§ GOAL OF THE EXERCISE
According to the text on the principles of the adult social care green paper, how many years will the workforce strategy for the NHS and social care cover?

===== SUPPLIED TEXT =====

Furthering the personalisation agenda. The Government quote that only 1 in 6 older people take their support as a direct payment and they want to ‘turbo charge’ this by making it ‘the norm and not the exception’.

Workforce

There will be a 10 year workforce strategy for the NHS and social care. This is designed to improve retention, recruitment and opportunity.

Supporting Families and Carers

The Government states that they will make carers central to the social care strategy, although there is little substance at the moment about what this will mean. There has been a consultation period and an action plan published ahead of the Green Paper to support carers.

Sustainable funding

This is the big one. Anyone who knows anything about health and social care knows that the current model is not working and we need innovation and a new funding model for the future. The Government is promising no excuses and a ‘jump-start’ to that debate

Security for All

 The Government’s election campaign included an element of risk-pooling for elderly care and this principle is about delivering upon that campaign promise.

 

Reaction

 The release of the principles has had a mixed reception. Margaret Willcox of ADASS stated “Whilst it’s positive the adult social care green paper will look at the adult social care workforce, we must be clear – the challenges social care teams face are happening to our communities now, and urgent and interim funding is needed to address this shortfall right away.”

Lord Porter of the LGA commented ““The ‘seven pillars’ of the green paper reflect what we have long-called for, however, government should resist the temptation for major system reform,” he said. “Missing is the funding to turn that vision into reality”. “Appropriate funding must be the overriding priority for the green paper and we hope its broad scope will not detract from this focus,”

===== GIVEN INFORMATION =====

crystal	symmetry	case	theory	remark	result	measured
Sn₂GeSi	R3m, rhombohedral	-	LDA	-	lattice constant a 4.211 Å; lattice constant c 21.09 Å; density 5.200 g/cm³; mean distance to the nearest neighbour 2.555 Å; shortest distance between two atoms other than H 2.522 Å	-
MgZnSi₂O₆	R3, rhombohedral	neutral zinc-on-magnesium antisite, 40-atom supercell, referenced to the pure elements	PBE+D4	doubtful: it includes the strain energy of another functional's geometry	defect formation energy 2.68 eV	-
indium gallium sulfide In₂GaS₄	P3m1, trigonal	neutral vacant indium site (4-fold site), 28-atom supercell, referenced to the pure elements	r2SCAN+D3(BJ)	-	defect formation energy -1.23 eV	-
ThCr2Si2	I4/mmm	neutral Cr interstitial, 25-atom cell	PBEsol	-	largest shift of a host atom 1.052 Å	-
WMoS₂Se₂	Pm, monoclinic	substitutional arsenic on the selenium site (site 1 of 4), substitution level 1/8	PBE+D3(BJ)	-	lattice constant a 5.580 Å; lattice constant b 3.223 Å; lattice constant c 12.35 Å; mean distance from the doped site to its 3 nearest neighbours 2.521 Å; change in volume per atom -1.348 %	-
hexagonal GaP (101̄0)	-	slab thickness = 13.3 Å	PBE0@PBE	-	ionization potential 5.98 eV	GaP (F-43m): ionisation energy 5.86 eV
tantalum germanide TaGe₂	P6₂22, hexagonal	(0001) surface, slab thickness = 11.2 Å	PBE	doubtful: it includes the strain energy of another functional's geometry	surface energy 1.69 J/m²	-
SnSiC2	P3m1	Pb substituting for Sn (site 2 of 3), 1 in 12	PBEsol	-	calculated widest gap near the Fermi level 0.815 eV; calculated gap between filled and empty levels 0.815 eV	-
Na2MnCl4	Pbam	neutral Cl vacancy (5-fold site), 28-atom cell	PBEsol	-	net spin moment of the cell 19 μB; largest spin moment on one atom 4.171 μB	-
cesium lithium chloride CsLi₂Cl₃	Cmcm, orthorhombic	substitutional manganese on the lithium site, substitution level 1/8	revPBE	-	net spin moment of the cell 4 μB; largest spin moment on one atom 3.917 μB	-
Sn₃GeO₈	Cmmm, orthorhombic	neutral vacant oxygen site (site 3 of 3), 24-atom supercell, referenced to the pure elements	PBE+D3(BJ)	doubtful: it includes the strain energy of another functional's geometry	defect formation energy 3.76 eV	-
aluminum gallium arsenide AlGa₂As₃	I4̄m2, tetragonal	neutral gallium-on-aluminum antisite, 54-atom supercell, referenced to the pure elements	r2SCAN	doubtful: it includes the strain energy of another functional's geometry	defect formation energy 0.36 eV	-
sinoite (Si₂N₂O)	-	(110) surface, slab thickness = 18.9 Å	SCAN	-	ionization potential 6.95 eV	-
cassiterite (SnO₂)	-	neutral vacant oxygen site, supercell of 24 atoms	PBE	-	mean outward shift of the defect site's first shell of neighbours -0.043 Å; largest shift of a host atom 0.076 Å	-
manganese copper carbide Mn₃CuC	R3̄m, rhombohedral	-	PET-OMat-S (machine-learned potential)	-	volume 11.4 Å³ per atom	-
1T-SnSe₂	P3̄m1, trigonal	-	LDA	-	calculated gap between filled and empty levels 0.162 eV	-
hafnium zirconium carbide Hf₆ZrC₇	R3̄m, rhombohedral	substitutional scandium on the hafnium site (site 2 of 3), dopant: Sc, 5.56%	AM05	-	density of states within about 0.4 eV of the Fermi level 0.162 states/eV per atom	-
B2 AlCo	-	-	PBEsol	-	volume 11.3 Å³ per atom	-
HgZn5Te6	Cm	(010) surface, 19.5 Å film	r2SCAN	-	electron affinity 3.74 eV	-
platinum aluminum phosphide Pt₅AlP	P4/mmm, tetragonal	neutral aluminum-on-phosphorus antisite, 28-atom supercell, referenced to the pure elements	PBEsol	-	defect formation energy -0.29 eV	-
SiO₂	C2, monoclinic	neutral copper interstitial, O-rich limit, 36-atom supercell	r2SCAN	-	defect formation energy 3.70 eV	-
Cd₂SeTe (112̄0)	P3m1, trigonal	slab thickness = 8.8 Å	PBEsol	-	ionization potential 5.54 eV	-
berndtite (SnS₂)	P3̄m1, trigonal	-	r2SCAN+D3(BJ)	-	calculated band gap 1.76 eV	band gap 2.22 eV (CdI2 type, single crystal, 300 K, indirect, allowed transitions, optical absorption)
indium selenide InSe	Pnnm, orthorhombic	substitutional lead on the indium site, substitution level 1/16	PBE	doubtful: it includes the strain energy of another functional's geometry	substitution energy 0.46 eV	-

First-principles data

Calculations on NbIr3 (space group Pm-3m) (lattice parameters set to HfIr3 values) with LDA yield a N(E) within ~0.2 eV of E_F of 0.412 states/eV per atom and a Fermi velocity averaged over the Fermi surface of 5.939 10⁵ m/s. Calculations on Hg2S (space group Pn-3m) with PBE (remark: doubtful) yield a N(E) within ~0.2 eV of E_F of 0.716 states/eV per atom. Calculations on ZrNb2CN2 (space group I4/mmm) with r2SCAN+D3(BJ)+SOC yield a N(E) within ~0.2 eV of E_F of 0.372 states/eV per atom. Calculations on NbWAlC (space group P63mc) with PBEsol yield a N(E) within ~0.2 eV of E_F of 0.398 states/eV per atom, a modulus of rigidity (Hill average) of 131.6 GPa, a Young's modulus E in the Hill approximation of 325.4 GPa, a C11 of 360.8 GPa, a C12 of 89.02 GPa and a C13 of 153.5 GPa. With PBE, we obtain for body-centered cubic molybdenum (+3% strain applied along the [111] axis) a N(E) within ~0.2 eV of E_F of 0.619 states/eV per atom, a Fermi velocity averaged over the Fermi surface of 8.083 10⁵ m/s, a Drude plasma energy ħω_p averaged over directions of 8.719 eV, a Drude plasma frequency for light polarized in the basal plane of 8.686 eV, a free-carrier plasma energy in the c direction of 8.784 eV and a ρ_0λ averaged over transport directions of 5.938 10⁻¹⁶ Ω m². In the lab, Mo (Im-3m) shows a product of resistivity and mean free path of 7.7 10⁻¹⁶ Ω m² (film, 295 K, by Fuchs' model, Fuchs-Sondheimer fit of resistivity against thickness). In the lab, unstrained Mo (Im-3m) shows a plasma energy of 7.5 eV and a plasma energy of 7.46 eV (by Drude fit to optical constants). Calculations on L12 TiPd3 (under uniaxial strain of +1.6% in the [001] direction, other dimensions fixed) with vdW-DF-cx (remark: doubtful) yield a N(E) within ~0.2 eV of E_F of 0.359 states/eV per atom. Calculations on metallic silver (space group Fm-3m) (+3% shear, axes [110] and [001]) with PBE yield a N(E) within ~0.2 eV of E_F of 0.261 states/eV per atom, a Fermi velocity averaged over the Fermi surface of 14.18 10⁵ m/s, a Drude plasma energy ħω_p averaged over directions of 9.227 eV and a ρ_0λ averaged over transport directions of 8.359 10⁻¹⁶ Ω m². When unstrained Ag (Fm-3m) is measured, the plasma energy is 9.01 eV (from infrared optical properties). Calculations on TiMo3 (space group Cmmm) with AM05 yield a N(E) within ~0.2 eV of E_F of 0.872 states/eV per atom and a Fermi velocity averaged over the Fermi surface of 4.547 10⁵ m/s. With PBEsol, we obtain for Hf2ZrTaN4 (space group I-4m2) a N(E) within ~0.2 eV of E_F of 0.349 states/eV per atom, a modulus of rigidity (Hill average) of 163.5 GPa, a Young's modulus E in the Hill approximation of 414.7 GPa, a C11 of 665.9 GPa, a C12 of 115.8 GPa and a C13 of 112.8 GPa. Calculations on WNbMo2 (space group P2/m) with r²SCAN yield a N(E) within ~0.2 eV of E_F of 0.430 states/eV per atom, a Fermi velocity averaged over the Fermi surface of 7.713 10⁵ m/s, a modulus of rigidity (Hill average) of 114.4 GPa, a Young's modulus E in the Hill approximation of 299.1 GPa, a Drude plasma energy ħω_p averaged over directions of 7.126 eV and a ρ_0λ averaged over transport directions of 9.179 10⁻¹⁶ Ω m². Calculations on AuGa2 (space group Fm-3m) with WC yield a N(E) within ~0.2 eV of E_F of 0.313 states/eV per atom and a Fermi velocity averaged over the Fermi surface of 11.57 10⁵ m/s. Calculations on Heusler ScPd2In (space group Fm-3m) with PBEsol yield a N(E) within ~0.2 eV of E_F of 0.496 states/eV per atom, a Fermi velocity averaged over the Fermi surface of 6.432 10⁵ m/s, a modulus of rigidity (Hill average) of 42.40 GPa, a Young's modulus E in the Hill approximation of 115.3 GPa, a C11 of 163.7 GPa and a C12 of 123.8 GPa. With PBEsol, we obtain for gamma-titanium monoaluminide (at a pressure of 4 GPa) a N(E) within ~0.2 eV of E_F of 0.887 states/eV per atom, a Fermi velocity averaged over the Fermi surface of 3.742 10⁵ m/s, a Drude plasma energy ħω_p averaged over directions of 5.041 eV, a Drude plasma frequency for light polarized in the basal plane of 5.209 eV, a free-carrier plasma energy in the c direction of 4.688 eV and a ρ_0λ averaged over transport directions of 8.391 10⁻¹⁶ Ω m². Calculations on PdTi (space group P4/mmm) with LDA yield a N(E) within ~0.2 eV of E_F of 1.165 states/eV per atom and a Fermi velocity averaged over the Fermi surface of 3.926 10⁵ m/s. Calculations on WNb2CN2 (space group P-6m2) with PBE yield a N(E) within ~0.2 eV of E_F of 0.274 states/eV per atom. With PBE, we obtain for NbIrCo2 (space group P4/mmm) a N(E) within ~0.2 eV of E_F of 0.809 states/eV per atom and a Fermi velocity averaged over the Fermi surface of 3.185 10⁵ m/s. Calculations on B1 hafnium(III) nitride (at a pressure of 3 GPa) with r²SCAN yield a N(E) within ~0.2 eV of E_F of 0.296 states/eV per atom, a Fermi velocity averaged over the Fermi surface of 11.16 10⁵ m/s, a Drude plasma energy ħω_p averaged over directions of 9.419 eV and a ρ_0λ averaged over transport directions of 6.535 10⁻¹⁶ Ω m². When HfN (Fm-3m) is measured, the plasma energy is 8.01 eV (film, 295 K, Drude-Lorentz fit to published optical spectra). Calculations on VNb2CN2 (space group I4/mmm) (lattice parameters set to ZrNb2CN2 values) with LDA yield a N(E) within ~0.2 eV of E_F of 0.599 states/eV per atom. With PBE, we obtain for MoCu (space group P4/mmm) (on the lattice of AuCu) a N(E) within ~0.2 eV of E_F of 0.699 states/eV per atom and a Fermi velocity averaged over the Fermi surface of 5.171 10⁵ m/s. Calculations on delta′-NbN (space group P63/mmc) (-1% biaxial strain in the (0001) plane) with PBE yield a N(E) within ~0.2 eV of E_F of 0.194 states/eV per atom, a Fermi velocity averaged over the Fermi surface of 4.451 10⁵ m/s, an energy difference ΔE with respect to the unstrained lattice of 5.048 meV atom⁻¹ and a mean in-plane normal stress in the tension-positive convention of -7.381 GPa. With PBEsol, we obtain for Nb2VN3 (space group P-6m2) a N(E) within ~0.2 eV of E_F of 0.146 states/eV per atom, a Drude plasma energy ħω_p averaged over directions of 1.679 eV, a Drude plasma frequency for light polarized in the basal plane of 1.858 eV, a free-carrier plasma energy in the c direction of 1.247 eV, a ρ_0λ averaged over transport directions of 50.70 10⁻¹⁶ Ω m² and a basal-plane ρλ of 41.18 10⁻¹⁶ Ω m². Calculations on NiRuCu2 (space group I4/mmm) with PBE yield a N(E) within ~0.2 eV of E_F of 1.172 states/eV per atom, a Fermi velocity averaged over the Fermi surface of 1.947 10⁵ m/s, a spin polarisation in the vicinity of the Fermi level of -54.47 % and a maximum local spin moment of 1.134 μB. With WC, we obtain for Zr2HfN3 (space group P-3m1) a N(E) within ~0.2 eV of E_F of 0.301 states/eV per atom. Calculations on TiTaW2 (space group P4/mmm) with PBE+rVV10L yield a N(E) within ~0.2 eV of E_F of 1.232 states/eV per atom and a Fermi velocity averaged over the Fermi surface of 4.761 10⁵ m/s.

=====

§ SOLUTION TO THIS PROBLEM
10 years